* _EXERCISE DETAILS_:
Please list every all-capital abbreviation that appears in the guide to distributed training in PyTorch, giving each one once, in the singular and in order of first appearance.

Skip to main content
PyTorch provides powerful distributed training capabilities to scale your models across multiple GPUs and machines. This guide covers DistributedDataParallel (DDP) and FullyShardedDataParallel (FSDP) for efficient multi-GPU training.

DistributedDataParallel (DDP)

DDP is the recommended approach for multi-GPU training in PyTorch. It replicates your model across multiple processes, with each process owning a dedicated GPU.

Basic DDP Setup

1

Initialize Process Group

First, initialize the distributed process group. This establishes communication between processes.

* _INFORMATION SHOWN_:
| crystal | symmetry | method | result | observed |
|---|---|---|---|---|
| tetragonal FeNb₂ | P4₂/mnm | r2SCAN | maximum atomic magnetic moment μ_max 2.63 μ_B; magnetic polarization J 0.00 T; abs((N_↑ − N_↓)/(N_↑ + N_↓)) at EF 0.00 %; E(lowest non-FM order) − E(FM) -42.7 meV per magnetic atom | - |
| monoclinic CoF₃ (cobalt(III) fluoride) | C2/c | r²SCAN+U | maximum atomic magnetic moment μ_max 3.11 μ_B; magnetic polarization J 0.00 T; E(lowest non-FM order) − E(FM) -130 meV per magnetic atom | CoF3 (rhombohedral VF3 type, R-3c): ordered moment = 4.4 μB (for Co, neutron diffraction) |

* _SOLUTION FOR THIS TASK_:
GPU, DDP, FSDP